Nilmoni’s house has a secure door. It is shown only once in the film and the solid iron bolt stands out in the memory.

Well beyond these houses, somewhere is Raju’s house. Pishi goes there for shelter whenever she fights with Sarbojaya.

In another locality is Prosanna’s school-cum-shop-cum-gossip centre. Apu goes there for his first lessons. Prosanna gives a dictation to the children while he sells wares. Various people like Majumdar, who is the chairman of the Puja committee and others drop in at Prosanna’s. Chakravarty is inseparable from his fishing rod. All these characters enter the scenes on various occasions, contribute their mite to the image of the village community and flit out.

Well beyond the open fields and the meadows is the embankment overgrown with tall kash grass through which pass the telegraph poles. And beyond it, the railway line. Apu and Durga, on one excited afternoon, meander that far and discover the hum of the telegraph wires and the roar of a passing train. The railway and the telegraph connect the growing towns of India, out there. But in the houses in Nischindipur only the train whistle can be heard in the dark stillness of the night.

Nature is a constant presence in Nischindipur.
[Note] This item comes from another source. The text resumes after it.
First-principles data

Crystal & Theory & Remark & 0 K thermochemical threshold energy [eV] \\
\hline
gas-phase dissociative ionization e⁻ + SnMe3(CH2Ph) → SnMe3 + CH2Ph⁺ + 2 e⁻ & B2GP-PLYP-D3(BJ)//ωB97X-D3(BJ) & not checked against measurements & 9.69 \\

The luxuriant vegetation merges with the houses here. And the wild growth just about threatens the crumbling house of Harihar. Rain is the life giver : it also kills.
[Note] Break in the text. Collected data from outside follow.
## L21 YPd2Sn(111) surface
DFT (PBEsol) results
surface energy: 1.4 J/m2

## KLaO2 in R-3m
DFT (r2SCAN) results
volume: 19 Å³/atom
measured: volume = 18.49 Å³/atom (diffraction)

And the animals, cows, dogs, cats, birds, frogs, spiders, the frisking insects and the slithering snake, all these co-exist with the human beings here.
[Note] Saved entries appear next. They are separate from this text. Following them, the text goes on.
Computed values

Q: What does mBEEF give for MgLa (P4/nmm)?
A: The density of states within about 0.2 eV of the Fermi level is 1.048 states/eV per atom.

Q: What does LDA give for Fe7Mn (Im-3m)?
A: The density of states within about 0.2 eV of the Fermi level is 1.230 states/eV per atom, the spin polarisation near the Fermi level is 34.04 % and the largest spin moment on one atom is 1.902 μB.

Q: What does LDA give for RbMg₂BO₃Br₂ (R32)?
A: The volume is 23.2 Å³ per atom.

Q: What does HSE06+D3(BJ) give for Hg₂Te₂Se₃S (Cm) (biaxially strained by +1.5% in the (001) plane)?
A: The calculated smallest direct gap is 1.036 eV, the energy relative to the unstrained cell is 4.122 meV/atom and the mean in-plane stress, positive in tension is 1.678 GPa.

Q: What does r2SCAN give for Zr2Pt2GaAl (P-6m2)?
A: The lattice constant a is 4.478 Å, the lattice constant c is 5.942 Å, the density is 10.77 g/cm³ and the mean distance to the nearest neighbour is 2.705 Å.

Task: estimate the HSE06 result for VPd₃ (Pm3̄m).
Answer: calculated band gap 0.00 eV

Task: estimate the r2SCAN result for SrReF₆ (R3̄).
Answer: energy of formation -3.06 eV per atom

Q: What does LDA give for ZnIn₄As₄S (R3m) (remark: doubtful: it includes the strain energy of another functional's geometry)?
A: The energy of formation is -0.27 eV per atom.

Task: estimate the PBEsol result for Li₂Be₂PBi (P4mm) (remark: without LO-TO splitting).
Answer: top optical phonon 523 cm⁻¹

Task: estimate the HSE06 result for Pb2Ge3C (Imm2) (on the lattice of Sn2Ge3C) (remark: without LO-TO splitting).
Answer: top optical phonon 659 cm⁻¹

Task: estimate the PET-OMat-S (machine-learned potential) result for YCu₄Al₂ (I4/mmm) (remark: without LO-TO splitting).
Answer: top optical phonon 461 cm⁻¹

Q: What does r2SCAN give for monoclinic Y2O3 (C2/m) (+2.25% uniaxial strain along [100], other dimensions held)?
A: The lowest optical phonon at the zone centre (negative if imaginary) is 90.45 cm⁻¹.

Task: estimate the PET-OMAD-S (machine-learned potential) result for PbPtS₃Se (C2/m).
Answer: bulk modulus 33 GPa

Q: What does r2SCAN give for YScCu₆ (P4/mmm)?
A: The density of states within about 0.2 eV of the Fermi level is 0.563 states/eV per atom.

Q: What does BLYP give for Ba2TeH2 (P-3m1) (at 8 GPa)?
A: The calculated smallest direct gap is 1.876 eV.

Q: What does vdW-DF3-opt1 give for InGa₃As₄ (P3m1)?
A: The volume is 24.3 Å³ per atom.

Task: estimate the PBEsol result for Zn₃Cd (Pm3̄m).
Answer: calculated band gap 0.00 eV

Task: estimate the PBEsol result for NaBaCaAgBr₆ (R3).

This is the little world of Nischindipur with its emphasis on the seasonal cycles and festivals. People from the outside come on special occasions. Chinibas, of course, comes regularly selling sweets, and so also the baul, the mendicant, collecting customary alms from door to door. The Durga Puja celebrations bring in the drummers and the Jatra players. Ranu’s marriage brings in the unshaven band players in their tattered English finery playing a British marching tune, ‘It is a long way to Tipperary’.

A picture-box-wallah comes in and shows visions of the distant growing cities of modern India – Delhi, Bombay, Madras, Calcutta . For Apu, the village boy, these are attractive possibilities.

Surely, around Nischindipur are bigger places like Dasghara, Ranaghat, Bishnupur. Harihar goes to these places, looking for additional clients. For Sarbojaya, these are mere place names. Harihar Ray, in his youth, had gone away to Benares. At the end of the film when his efforts to stay on at Nischindipur collapse, the family goes to Benares where Harihar Ray hopes to encash his traditional skills of reciting the scriptures on the ghats.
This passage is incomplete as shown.